I’m not advocating gay marriage, and gay marriage has no place in this election. I am advocating Civil Rights, and that issue has a place everywhere and at any time in Virginia and across this nation. I am advocating fair treatment and a stance against bigotry, no matter a person’s aversion to same-sex couples and no matter the political stand that a man might take in his bid for political office.
While I still believe that Jody Wagner is not a strong candidate for the Lt. Governor’s office, I also believe that I do not want to see a continuation of an anti-gay sentiment.

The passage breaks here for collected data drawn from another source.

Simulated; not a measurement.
{"guest": "N", "face": "Rh(111)", "about": "N on the face and between the atoms under it. That bears on whether it gathers at the face of a growing film of Rh, or is buried in it. The face was cut from the crystal with a = 3.81 Å. In r²SCAN+rVV10 a thinner clean slab has a lower magnetic state, which isn't used.", "coverage": "1 N atom in the cell, or 1.8 on each nm²", "method": "Plane-wave PAW DFT in VASP 6.6.1, with its usual datasets at 450 eV. rev-vdW-DF2 made the structures, from the proposals of the learned potential PET-MAD. RPBE, BEEF-vdW and r²SCAN+rVV10 are single points on those, with all lengths scaled to each one's own lattice. The face is an ideal one, in a small cell with no other defect, and energies are electronic unless they say otherwise. The slab is Rh54, 10.9 Å thick with its lowest 18 atoms held, in a cell of 0.56 nm² by 24.5 Å. Its k-mesh is 3×3 for structures and 4×4 shifted for energies, which are extrapolated from a Gaussian smearing of 0.2 eV, and have a dipole correction. The slab's runs have no spin, and each state was tested for a magnet from one start in rev-vdW-DF2. Against rev-vdW-DF2's, lengths are +1.2% in RPBE, +1.2% in BEEF-vdW, -0.3% in r²SCAN+rVV10. A depth is measured from the surface that a ball of radius 4 Å traces as it rolls over the film's nuclei. An atom is on the face where that is negative, shallow down to 2.15 Å, and deep from there to 4.3 Å.", "search": "PET-MAD relaxed 64 starts of the atom, on the face and under it, and found 10 minima that leave the other atoms on their sites. DFT relaxed the lowest few of each zone. A zone's state is the lowest that ended there. Any structure in which whole planes of the film had slid was set aside, even if lower, since these values are for the unfaulted film. PET-MAD then tried 22 bands between near minima, and 48 pushes of the atom. A top is the highest saddle that DFT converged on the lowest route that was found between two states, and was followed down on both sides. A route may begin at any site on the face whose depth is less than −0.8 Å, since moves along the face are taken to be easier. A lower state or route may exist.", "known_errors": ["Our check against measurements, mostly quoted ones, had only lone atoms in pure metals, with no halogen and only two on a lattice site. It added the interstitials' zero-point energies. For the deepest H's energy against the enthalpy of solution in the bulk, in 13 cases (H), rev-vdW-DF2 was off by a mean 0.11 eV (26% of their mean size), and by 23% in the changes between them, which missed our mark. The first figure is 43% in RPBE, 54% in BEEF-vdW and 22% in r²SCAN+rVV10. 1 more hadn't ended. For the face's state against the deepest, beside the enthalpy of segregation, in 13 cases (C, S, Si and H), rev-vdW-DF2 was off by a mean 0.24 eV (21% of their mean size), and by 53% in the changes between them, which missed our mark. The first figure is 23% in RPBE, 24% in BEEF-vdW and 29% in r²SCAN+rVV10. 2 more hadn't ended. Those on a lattice site were off by 0.70 eV (50%) and 0.75 eV (79%), against measurements that we had marked beforehand as weak.", "For the barriers against measured ones, most of which are of diffusion in the bulk and were set beside the inner hop's, in 9 cases (C, H, N and O), rev-vdW-DF2 was off by a mean 0.12 eV (12% of their mean size), and by 25% in the changes between them, which met our mark. The first figure is 15% in RPBE, 17% in BEEF-vdW and 11% in r²SCAN+rVV10. 6 more hadn't ended.", "In random samples, the differences between a case's states and tops moved by a mean 0.01 eV (1% of their mean size) and at most 0.06 eV, in 94 cases, with two more k-points each way in rev-vdW-DF2.", "Our DFT code, a second code with its own datasets, differed on those by a mean 0.01 eV (1% of their mean size) and at most 0.13 eV, in 93 cases, and in r²SCAN+rVV10 by a mean 0.02 eV (2% of their mean size) and at most 0.14 eV, in 93 cases. It didn't repeat the formation energies.", "On lattice sites, a larger slab moved those differences in rev-vdW-DF2 by a mean 0.12 eV (18% of their mean size) and at most 0.53 eV, in 9 cases, and the formation energies by a mean 0.10 eV (6% of their mean size) and at most 0.59 eV, in 10 cases.", "Between the atoms, the error from the slab's size hasn't yet been measured.", "With three times the starts, on the same potential, 1 of 102 states and 0 of 4 tops were new or over 0.05 eV lower."], "states": {"on the face": {"formation_energy_eV": {"from": "NH3 less 3/2 H2, in the gas", "rev-vdW-DF2": 0.33, "RPBE": 0.68, "BEEF-vdW": 0.55, "r²SCAN+rVV10": 0.42, "range": "0.35 eV, 71% of their mean size", "signs": "agree"}, "in_rev-vdW-DF2": {"depth_Å": -1.32, "height_over_the_clean_face's_outermost_atoms_Å": 1.08, "nearest_neighbours_Å": {"Rh": [1.9, 1.9, 1.9]}, "bader_charge_e": -0.66, "largest_move_of_a_film_atom_Å": 0.1, "strain_energy_of_the_film_without_its_guests_on_the_structures_mesh_eV": 0.19, "wavenumbers_cm-1": "468 471 525", "it_and_its_neighbours_Å": "N 0.00 0.00 1.08; Rh 0.00 1.61 0.07; Rh 1.40 -0.81 0.07; Rh -1.40 -0.81 0.07"}}, "shallow": {"formation_energy_eV": {"from": "NH3 less 3/2 H2, in the gas", "rev-vdW-DF2": 1.69, "RPBE": 2.06, "BEEF-vdW": 1.84, "r²SCAN+rVV10": 1.79, "range": "0.37 eV, 20% of their mean size", "signs": "agree"}, "energy_over_that_on_the_face_eV": {"rev-vdW-DF2": 1.36, "RPBE": 1.38, "BEEF-vdW": 1.29, "r²SCAN+rVV10": 1.38, "range": "0.09 eV, 7% of their mean size", "signs": "agree"}, "in_rev-vdW-DF2": {"depth_Å": 0.27, "height_over_the_clean_face's_outermost_atoms_Å": -0.36, "nearest_neighbours_Å": {"Rh": [1.87, 1.87, 1.87, 1.91]}, "bader_charge_e": -0.74, "largest_move_of_a_film_atom_Å": 0.35, "strain_energy_of_the_film_without_its_guests_on_the_structures_mesh_eV": 1.31, "wavenumbers_cm-1": "580 613 614", "it_and_its_neighbours_Å": "N 0.00 0.00 -0.36; Rh 1.52 -0.88 0.29; Rh -1.52 -0.88 0.29; Rh 0.00 1.75 0.29; Rh 0.00 0.00 -2.27"}}, "deep": {"formation_energy_eV": {"from": "NH3 less 3/2 H2, in the gas", "rev-vdW-DF2": 2.49, "RPBE": 2.91, "BEEF-vdW": 2.66, "r²SCAN+rVV10": 2.71, "range": "0.42 eV, 16% of their mean size", "signs": "agree"}, "energy_over_that_on_the_face_eV": {"rev-vdW-DF2": 2.16, "RPBE": 2.23, "BEEF-vdW": 2.11, "r²SCAN+rVV10": 2.29, "range": "0.18 eV, 8% of their mean size", "signs": "agree"}, "in_rev-vdW-DF2": {"depth_Å": 3.19, "height_over_the_clean_face's_outermost_atoms_Å": -3.21, "nearest_neighbours_Å": {"Rh": [2.0, 2.0, 2.0, 2.0, 2.0, 2.0]}, "bader_charge_e": -0.83, "largest_move_of_a_film_atom_Å": 0.14, "strain_energy_of_the_film_without_its_guests_on_the_structures_mesh_eV": 0.64, "wavenumbers_cm-1": "479 479 501", "it_and_its_neighbours_Å": "N 0.00 0.00 -3.21; Rh -1.42 -0.82 -4.37; Rh 1.42 -0.82 -4.37; Rh 0.00 1.63 -4.37; Rh 1.40 0.81 -2.03; Rh 0.00 -1.62 -2.03; Rh -1.40 0.81 -2.03"}}}, "barriers": {"rates": "By transition-state theory for one atom, at kT/h over the highest in free energy of the top and the two states, with no tunnelling or count of equivalent paths. Only that atom vibrates, harmonically and as in rev-vdW-DF2, with modes under 50 cm⁻¹ raised to that. At a top it has the two modes across its own motion.", "°C": [200, 300, 400], "from the face to the shallow state": {"route": "PET-MAD's route has 1 saddle. DFT tried the tops of 2 routes.", "inward": {"barrier_eV": {"rev-vdW-DF2": 1.46, "RPBE": 1.42, "BEEF-vdW": 1.38, "r²SCAN+rVV10": 1.49, "range": "0.11 eV, 8% of their mean size"}, "rev-vdW-DF2_zero_point_change_to_the_top_eV": 0.0, "rev-vdW-DF2_prefactor_at_300_°C_per_s": "6.0e+12", "log10_rate_constant_per_s": {"rev-vdW-DF2": [-2.8, 0.0, 1.9], "RPBE": [-2.4, 0.3, 2.2], "BEEF-vdW": [-1.9, 0.7, 2.5], "r²SCAN+rVV10": [-3.1, -0.3, 1.7], "range": [1.2, 1.0, 0.8]}}, "outward": {"barrier_eV": {"rev-vdW-DF2": 0.1, "RPBE": 0.05, "BEEF-vdW": 0.08, "r²SCAN+rVV10": 0.11, "range": "0.06 eV, of values near zero"}, "rev-vdW-DF2_zero_point_change_to_the_top_eV": -0.02, "rev-vdW-DF2_prefactor_at_300_°C_per_s": "8.1e+12", "log10_rate_constant_per_s": {"rev-vdW-DF2": [12.0, 12.2, 12.3], "RPBE": [12.6, 12.7, 12.8], "BEEF-vdW": [12.2, 12.4, 12.5], "r²SCAN+rVV10": [11.9, 12.1, 12.3], "range": [0.7, 0.6, 0.5]}}, "top_in_rev-vdW-DF2": {"depth_Å": -0.2, "height_over_the_clean_face's_outermost_atoms_Å": -0.05, "nearest_neighbours_Å": {"Rh": [1.84, 1.84, 1.84, 2.11]}, "bader_charge_e": -0.77, "largest_move_of_a_film_atom_Å": 0.32, "strain_energy_of_the_film_without_its_guests_on_the_structures_mesh_eV": 1.22, "wavenumbers_cm-1": "713 713", "it_and_its_neighbours_Å": "N 0.00 0.00 -0.05; Rh 0.00 1.82 0.17; Rh -1.58 -0.91 0.17; Rh 1.58 -0.91 0.16; Rh 0.00 0.00 -2.15"}, "minima_on_its_two_sides_in_rev-vdW-DF2": {"outer": {"is": "on the face", "depth_Å": -1.32, "eV_against_the_top_on_the_structures_mesh": -1.47}, "inner": {"is": "shallow", "depth_Å": 0.27, "eV_against_the_top_on_the_structures_mesh": -0.1}}}, "from the shallow state to the deep state": {"route": "PET-MAD's route has 3 saddles, of which DFT tried the highest 2.", "inward": {"barrier_eV": {"rev-vdW-DF2": 2.61, "RPBE": 2.44, "BEEF-vdW": 2.4, "r²SCAN+rVV10": 2.74, "range": "0.34 eV, 13% of their mean size"}, "rev-vdW-DF2_zero_point_change_to_the_top_eV": -0.02, "rev-vdW-DF2_prefactor_at_300_°C_per_s": "7.8e+12", "log10_rate_constant_per_s": {"rev-vdW-DF2": [-14.7, -9.9, -6.5], "RPBE": [-13.0, -8.4, -5.2], "BEEF-vdW": [-12.5, -8.1, -4.9], "r²SCAN+rVV10": [-16.1, -11.0, -7.4], "range": [3.6, 2.9, 2.5]}}, "outward": {"barrier_eV": {"rev-vdW-DF2": 1.81, "RPBE": 1.59, "BEEF-vdW": 1.58, "r²SCAN+rVV10": 1.82, "range": "0.24 eV, 14% of their mean size"}, "rev-vdW-DF2_zero_point_change_to_the_top_eV": 0.0, "rev-vdW-DF2_prefactor_at_300_°C_per_s": "5.8e+12", "log10_rate_constant_per_s": {"rev-vdW-DF2": [-6.5, -3.1, -0.8], "RPBE": [-4.2, -1.2, 0.8], "BEEF-vdW": [-4.2, -1.2, 0.9], "r²SCAN+rVV10": [-6.7, -3.3, -0.9], "range": [2.5, 2.1, 1.8]}}, "top_in_rev-vdW-DF2": {"depth_Å": 1.69, "height_over_the_clean_face's_outermost_atoms_Å": -1.93, "nearest_neighbours_Å": {"Rh": [1.8, 1.8, 1.8]}, "bader_charge_e": -0.72, "largest_move_of_a_film_atom_Å": 0.23, "strain_energy_of_the_film_without_its_guests_on_the_structures_mesh_eV": 1.32, "wavenumbers_cm-1": "758 764", "it_and_its_neighbours_Å": "N 0.00 0.00 -1.93; Rh 1.54 -0.89 -2.15; Rh 0.00 1.78 -2.14; Rh -1.55 -0.89 -2.14"}, "minima_on_its_two_sides_in_rev-vdW-DF2": {"outer": {"is": "shallow", "depth_Å": 0.64, "eV_against_the_top_on_the_structures_mesh": -2.42}, "inner": {"is": "deep", "depth_Å": 2.55, "eV_against_the_top_on_the_structures_mesh": -1.68}}}}, "run_times": ["rev-vdW-DF2 single points on a crystal at several volumes in VASP (1 atoms): 361 s on 16 vCPUs (AMD EPYC).", "RPBE single points on a crystal at several volumes in VASP (1 atoms): 28 s on 16 vCPUs (Intel Xeon).", "BEEF-vdW single points on a crystal at several volumes in VASP (1 atoms): 242 s on 16 vCPUs (Intel Xeon).", "r²SCAN+rVV10 single points on a crystal at several volumes in VASP (1 atoms): 82 s on 16 vCPUs (AMD EPYC).", "a search with the learned potential PET-MAD, 5 runs (54 to 55 atoms): 2 to 2,374 s each on 16 vCPUs (AMD EPYC, Intel Xeon).", "rev-vdW-DF2 relaxation of a slab in VASP, with the learned potential PET-MAD choosing the steps, 10 runs (54 to 55 atoms): 1,055 to 1,711 s each on 16 vCPUs (AMD EPYC, Intel Xeon).", "rev-vdW-DF2 single point on a slab in VASP, with Bader's charges by critic2, 6 runs (54 to 55 atoms): 814 to 1,159 s each on 16 vCPUs (AMD EPYC).", "RPBE, BEEF-vdW and r²SCAN+rVV10 single points on a slab in VASP, 6 runs (54 to 55 atoms): 2,144 to 3,927 s each on 16 vCPUs (AMD EPYC).", "rev-vdW-DF2 test for spin in VASP (54 atoms): 7,492 s on 16 vCPUs (AMD EPYC).", "rev-vdW-DF2 test for spin, force constants of a guest, and single point without it in VASP, 5 runs (55 atoms): 3,368 to 5,991 s each on 16 vCPUs (AMD EPYC, Intel Xeon).", "rev-vdW-DF2 search for a saddle in VASP, with the learned potential PET-MAD choosing the steps, 4 runs (55 atoms): 1,721 to 6,947 s each on 16 vCPUs (AMD EPYC).", "rev-vdW-DF2 relaxations from a saddle's two sides in VASP, with the learned potential PET-MAD choosing the steps, 2 runs (55 atoms): 4,354 to 4,698 s each on 16 vCPUs (AMD EPYC).", "rev-vdW-DF2 relaxation of a molecule, and its single points in four functionals, in VASP, 2 runs (2 to 4 atoms): 132 to 197 s each on 16 vCPUs (AMD EPYC, Intel Xeon)."]}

0.3333, 0.1106], ["Ga", 0.3333, 0.6667, 0.1106], ["Ga", 0.3333, 0.1667, 0.1106], ["Ga", 0.5, 0.5, 0.1106], ["Ga", 0.6667, 0.8333, 0.1106], ["Ga", 0.5, 0.0, 0.1106], ["Ga", 0.6667, 0.3333, 0.1106], ["Ga", 0.8333, 0.6667, 0.1106], ["Ga", 0.8333, 0.1667, 0.1106], ["N", 0.1667, 0.6667, 0.1242], ["N", 0.3333, 1.0, 0.1242], ["N", 0.1667, 0.1667, 0.1242], ["N", 0.3333, 0.5, 0.1242], ["N", 0.5, 0.8333, 0.1242], ["N", 0.5, 0.3333, 0.1242], ["N", 0.6667, 0.6667, 0.1242], ["N", 0.8333, 1.0, 0.1242], ["N", 0.6667, 0.1667, 0.1242], ["N", 0.8333, 0.5, 0.1242], ["N", 0.0, 0.8333, 0.1242], ["N", 1.0, 0.3333, 0.1242], ["Ga", 0.1667, 0.6667, 0.1659], ["Ga", 0.3333, 1.0, 0.1659], ["Ga", 0.1667, 0.1667, 0.1659], ["Ga", 0.3333, 0.5, 0.1659], ["Ga", 0.5, 0.8333, 0.1659], ["Ga", 0.5, 0.3333, 0.1659], ["Ga", 0.6667, 0.6667, 0.1659], ["Ga", 0.8333, 1.0, 0.1659], ["Ga", 0.6667, 0.1667, 0.1659], ["Ga", 0.8333, 0.5, 0.1659], ["Ga", 0.0, 0.8333, 0.1659], ["Ga", 1.0, 0.3333, 0.1659], ["N", 0.0, 0.5, 0.1795], ["N", 0.1667, 0.8333, 0.1795], ["N", 0.0, 0.0, 0.1795], ["N", 0.1667, 0.3333, 0.1795], ["N", 0.3333, 0.6667, 0.1795], ["N", 0.3333, 0.1667, 0.1795], ["N", 0.5, 0.5, 0.1795], ["N", 0.6667, 0.8333, 0.1795], ["N", 0.5, 0.0, 0.1795], ["N", 0.6667, 0.3333, 0.1795], ["N", 0.8333, 0.6667, 0.1795], ["N", 0.8333, 0.1667, 0.1795], ["Ga", 0.0, 0.5, 0.2212], ["Ga", 0.1667, 0.8333, 0.2212], ["Ga", 0.0, 0.0, 0.2212], ["Ga", 0.1667, 0.3333, 0.2212], ["Ga", 0.3333, 0.6667, 0.2212], ["Ga", 0.3333, 0.1667, 0.2212], ["Ga", 0.5, 0.5, 0.2212], ["Ga", 0.6667, 0.8333, 0.2212], ["Ga", 0.5, 0.0, 0.2212], ["Ga", 0.6667, 0.3333, 0.2212], ["Ga", 0.8333, 0.6667, 0.2212], ["Ga", 0.8333, 0.1667, 0.2212], ["N", 0.1667, 0.6667, 0.2348], ["N", 0.3333, 1.0, 0.2348], ["N", 0.1667, 0.1667, 0.2348], ["N", 0.3333, 0.5, 0.2348], ["N", 0.5, 0.8333, 0.2348], ["N", 0.5, 0.3333, 0.2348], ["N", 0.6667, 0.6667, 0.2348], ["N", 0.8333, 1.0, 0.2348], ["N", 0.6667, 0.1667, 0.2348], ["N", 0.8333, 0.5, 0.2348], ["N", 0.0, 0.8333, 0.2348], ["N", 1.0, 0.3333, 0.2348], ["H", 0.3333, 1.0, 0.2566], ["H", 0.1667, 0.1667, 0.2566], ["H", 0.3333, 0.5, 0.2566], ["H", 0.5, 0.8333, 0.2566], ["H", 0.6667, 0.6667, 0.2566], ["H", 0.6667, 0.1667, 0.2566], ["H", 0.8333, 0.5, 0.2566], ["H", 0.0, 0.8333, 0.2566], ["H", 1.0, 0.3333, 0.2566], ["O", 0.8236, 0.1566, 0.6375], ["O", 0.9618, 0.9256, 0.7944], ["O", 0.84, 0.4308, 0.8018], ["Hf", 0.1629, 0.4815, 0.6622], ["O", 0.4152, 0.9798, 0.8495], ["O", 0.6824, 0.2084, 0.9073], ["Sc", 0.3312, 0.3161, 0.6629], ["Hf", 0.005, 0.1714, 0.9356], ["O", 0.6514, 0.999, 0.6788], ["Hf", 0.8231, 0.9873, 0.657], ["Sc", 0.3019, 0.7803, 0.7158], ["O", 0.0343, 0.0281, 0.9602], ["Hf", 0.6525, 0.5942, 0.9348], ["Hf", 0.5036, 0.5697, 0.7124], ["O", 0.385, 0.0776, 0.911], ["O", 0.9456, 0.3746, 0.8543], ["O", 0.0808, 0.7247, 0.8026], ["Hf", 0.5181, 0.049, 0.8866], ["Sc", 0.4182, 0.0146, 0.7686], ["Hf", 0.555, 0.9324, 0.8238], ["O", 0.4688, 0.7498, 0.6989], ["O", 0.3749, 0.4278, 0.741], ["O", 0.0487, 0.3526, 0.6917], ["Hf", 0.7628, 0.8306, 0.7727], ["O", 0.1712, 0.042, 0.7462], ["Hf", 0.9812, 0.5404, 0.8308], ["O", 0.7384, 0.3238, 0.7512], ["O", 0.8397, 0.6411, 0.6357], ["O", 0.6522, 0.8393, 0.6369], ["O", 0.7662, 0.7347, 0.9047], ["O", 0.6712, 0.3338, 0.6362], ["Sc", 0.1829, 0.4127, 0.7241], ["O", 0.6754, 0.5215, 0.7342], ["Hf", 0.0781, 0.8663, 0.7679], ["O", 0.3362, 0.9278, 0.684], ["O", 0.7678, 0.0245, 0.7544], ["O", 0.2364, 0.8332, 0.753], ["O", 0.494, 0.9505, 0.7359], ["O", 0.4442, 0.2007, 0.7529], ["O", 0.0191, 0.5053, 0.6364], ["O", 0.3217, 0.4786, 0.6874], ["O", 0.8428, 0.1426, 0.9625], ["O", 0.6832, 0.0578, 0.8594], ["O", 0.1667, 0.8462, 0.9601], ["O", 0.9549, 0.6591, 0.7483], ["Sc", 0.6638, 0.9919, 0.9429], ["Sc", 0.0419, 0.0657, 0.7195], ["Hf", 0.3285, 0.5412, 0.9386], ["O", 0.9327, 0.5833, 0.9102], ["O", 0.1874, 0.6956, 0.8523], ["O", 0.4762, 0.5143, 0.9608], ["Sc", 0.2738, 0.2411, 0.7639], ["O", 0.8433, 0.5447, 0.6871], ["Hf", 0.2111, 0.984, 0.6668], ["O", 0.6293, 0.2219, 0.6934], ["O", 0.1693, 0.3509, 0.9569], ["O", 0.9985, 0.5213, 0.9588], ["O", 0.8141, 0.0262, 0.909], ["O", 0.25, 0.4585, 0.8563], ["O", 0.0271, 0.8232, 0.6877], ["O", 0.0052, 0.1649, 0.8569], ["Hf", 0.8491, 0.6992, 0.7117], ["Hf", 0.8304, 0.3998, 0.9295], ["O", 0.0762, 0.9184, 0.8494], ["O", 0.6382, 0.4167, 0.923], ["Hf", 0.9361, 0.7764, 0.8782], ["O", 0.9555, 0.3117, 0.9143], ["O", 0.5309, 0.9022, 0.9069], ["O", 0.258, 0.9969, 0.7964], ["O", 0.9815, 0.9904, 0.6371], ["Hf", 0.5859, 0.3115, 0.7239], ["O", 0.1603, 0.6462, 0.6836], ["Sc", 0.789, 0.1928, 0.7776], ["O", 0.144, 0.8293, 0.6359], ["Sc", 0.5236, 0.2105, 0.9414], ["O", 0.8891, 0.6236, 0.8533], ["O", 0.7094, 0.3202, 0.9644], ["O", 0.503, 0.006, 0.6349], ["Sc", 0.2172, 0.6673, 0.7792], ["O", 0.2393, 0.6003, 0.7418], ["O", 0.3109, 0.6702, 0.9626], ["Hf", 0.9155, 0.0016, 0.8277], ["O", 0.1936, 0.1364, 0.6879], ["O", 0.2271, 0.613, 0.9103], ["O", 0.1002, 0.2319, 0.7438], ["O", 0.7131, 0.9003, 0.8099], ["O", 0.6003, 0.0851, 0.7951], ["Hf", 0.2172, 0.8825, 0.8308], ["O", 0.5105, 0.7708, 0.8561], ["Hf", 0.6566, 0.166, 0.6564], ["Sc", 0.4696, 0.8306, 0.6587], ["O", 0.1329, 0.1376, 0.9118], ["O", 0.7374, 0.6502, 0.7859], ["O", 0.4898, 0.6313, 0.9088], ["O", 0.6547, 0.8254, 0.9596], ["O", 0.3325, 0.6629, 0.6368], ["O", 0.3439, 0.1664, 0.9608], ["O", 0.6859, 0.6674, 0.6874], ["Hf", 0.6451, 0.9255, 0.7197], ["O", 0.5069, 0.391, 0.6914], ["O", 0.7971, 0.6411, 0.9624], ["O", 0.1895, 0.3433, 0.637], ["O", 0.4967, 0.466, 0.6369], ["O", 0.2224, 0.2751, 0.8027], ["O", 0.8512, 0.9732, 0.6981], ["Hf", 0.3131, 0.6383, 0.8705], ["O", 0.3201, 0.1479, 0.6384], ["O", 0.921, 0.1771, 0.8068], ["O", 0.5271, 0.0393, 0.9612], ["O", 0.9116, 0.8613, 0.7418], ["O", 0.1215, 0.4974, 0.8055], ["O", 0.1024, 0.8451, 0.9074], ["Hf", 0.0066, 0.6553, 0.6607], ["Hf", 0.8698, 0.2038, 0.8773], ["Hf", 0.1915, 0.0227, 0.9327], ["O", 0.6214, 0.747, 0.7401], ["Hf", 0.1155, 0.3325, 0.8251], ["O", 0.3794, 0.82, 0.8017], ["Sc", 0.668, 0.5038, 0.6596], ["Hf", 0.1125, 0.6866, 0.9316], ["O", 0.8163, 0.8657, 0.86], ["Hf", 0.661, 0.8292, 0.8881], ["Hf", 0.793, 0.5194, 0.7699]]}, "definitions": "The barrier for holes is the channel's valence edge less the insulator's, and that for electrons is the insulator's conduction edge less the channel's. By our own rule, the glass's valence edge passes over one filled level for every 20 anions, which in oxides usually puts it 0.2 to 0.7 eV under the highest, and with nitrogen can put it further. Its conduction edge passes over up to as many empty levels that are spread over fewer than ten atoms.", "run_times": ["r²SCAN and HSE06 on the channel's crystal (4 atoms): 11 s on 16 vCPUs (Intel Xeon).", "melt, quench and vibrations of the glass with PET-MAD, 6 runs (97 atoms): 1,925 to 2,149 s each on 4 vCPUs (AMD EPYC).", "r²SCAN relaxation of the glass in the DFT code, 6 runs (97 atoms): 108 to 354 s each on 16 vCPUs (AMD EPYC, Intel Xeon).", "levels of the glass in the DFT code, once with HSE06 and twice with dielectric-dependent PBE0, 6 runs (97 atoms): 325 to 1,279 s each on 16 vCPUs (AMD EPYC, Intel Xeon).", "melt and quench of the insulator on the channel with PET-MAD, 10 runs (291 atoms): 1,119 to 1,877 s each on 16 vCPUs (AMD EPYC).", "r²SCAN relaxation of the stack in the DFT code, 10 runs (381 atoms): 433 to 1,023 s each on 16 vCPUs (AMD EPYC, Intel Xeon)."]}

0.9505, 0.8471], ["O", 0.4999, 0.168, 0.7266], ["O", 0.0615, 0.2524, 0.8314], ["O", 0.8544, 0.672, 0.68], ["O", 0.1596, 0.8598, 0.6804], ["Sc", 0.6876, 0.8214, 0.8192], ["Sc", 0.6597, 0.1642, 0.7041], ["O", 0.5149, 0.711, 0.735], ["Ti", 0.3957, 0.3996, 0.8175], ["Sc", 0.6631, 0.1179, 0.8119], ["Sc", 0.6141, 0.5316, 0.8801], ["O", 0.5406, 0.0374, 0.9566], ["O", 0.0048, 0.7383, 0.8551], ["Sc", 0.4934, 0.952, 0.8709], ["O", 0.7039, 0.9715, 0.7877], ["O", 0.1846, 0.4957, 0.9123], ["Sc", 0.6969, 0.018, 0.9365], ["O", 0.0836, 0.4992, 0.853], ["O", 0.8011, 0.9272, 0.9028], ["Ti", 0.2371, 0.7024, 0.9314], ["O", 0.2108, 0.8076, 0.9588], ["O", 0.1515, 0.0255, 0.7216], ["O", 0.06, 0.8128, 0.796], ["O", 0.8169, 0.481, 0.849], ["Ti", 0.2845, 0.9241, 0.8025], ["O", 0.477, 0.483, 0.9591], ["O", 0.8553, 0.1862, 0.9561], ["Ti", 0.7049, 0.5003, 0.6955], ["Sc", 0.8414, 0.0789, 0.8703], ["Ti", 0.1983, 0.2062, 0.7066], ["Sc", 0.1181, 0.0964, 0.8237], ["Ti", 0.4064, 0.1948, 0.8632], ["O", 0.8908, 0.5323, 0.7826], ["Sc", 0.1671, 0.1165, 0.929], ["O", 0.1157, 0.4971, 0.7955], ["O", 0.7058, 0.0204, 0.7276], ["O", 0.0049, 0.9966, 0.9578], ["Ti", 0.0109, 0.8527, 0.7034], ["O", 0.5553, 0.512, 0.6825], ["O", 0.8256, 0.323, 0.7279], ["Sc", 0.7147, 0.2897, 0.8737], ["O", 0.7923, 0.6492, 0.9054], ["O", 0.3944, 0.8628, 0.73], ["O", 0.1082, 0.5004, 0.7328], ["O", 0.9983, 0.4885, 0.957], ["Sc", 0.3309, 0.9948, 0.7143], ["O", 0.9141, 0.9723, 0.844], ["O", 0.5652, 0.3214, 0.8949], ["Sc", 0.8922, 0.8285, 0.8755], ["O", 0.0743, 0.9485, 0.8994], ["O", 0.8737, 0.8912, 0.7292], ["Ti", 0.0132, 0.3668, 0.7064]]}, "structure_after_r2scan":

I know I have support in my beliefs. Many people voiced opposition to the 2006 Virginia Marriage Amendment, which not only barred same-sex marriage in the Commonwealth but also declared that the state “shall not create or recognize a legal status for relationships of unmarried individuals that intends to approximate the design, qualities, significance, or effects of marriage.” The amendment effectively outlawed civil unions with that statement. The bill passed, however, and Virginia maintained her status quo on denying her gay couples – her residents and voters – the right to enjoy full freedoms as American citizens, even in a simple civil union that has nothing to do with the church and everything to do with the government.
One year later, on October 27, 2007, Bolling stated to The Virginia Pilot, “It becomes a public issue when they try to obtain some public approval for that [gay lifestyle]. I think the lifestyle is wrong and I think the lifestyle is harmful, so I don’t want to do something that is condoning, as an elected official, of that lifestyle.”
Bolling still doesn’t want to help gays cross the road to equal rights, and I have to wonder why he fears the gay lifestyle (as being “harmful”). If you voted against that “marriage” (and civil union) amendment three years ago, now is your chance to get out of the car and help your gay neighbors. You may not know those neighbors, and you may experience aversion to their lifestyles. In fact, you may not believe that they deserve rights. But, as citizens, they do. They are citizens who deserve the same rights as you in your position as a citizen.
I may never meet that elderly woman again, nor have the chance to help her cross a road. That is my loss as a decent human and as a person who understands equality. That loss aside, you have a chance to vote for Jody Wagner on November 3 in your bid for a representative who does not harbor nor advocate bigotry toward gay Virginians.
Do the right thing. Vote against bigotry.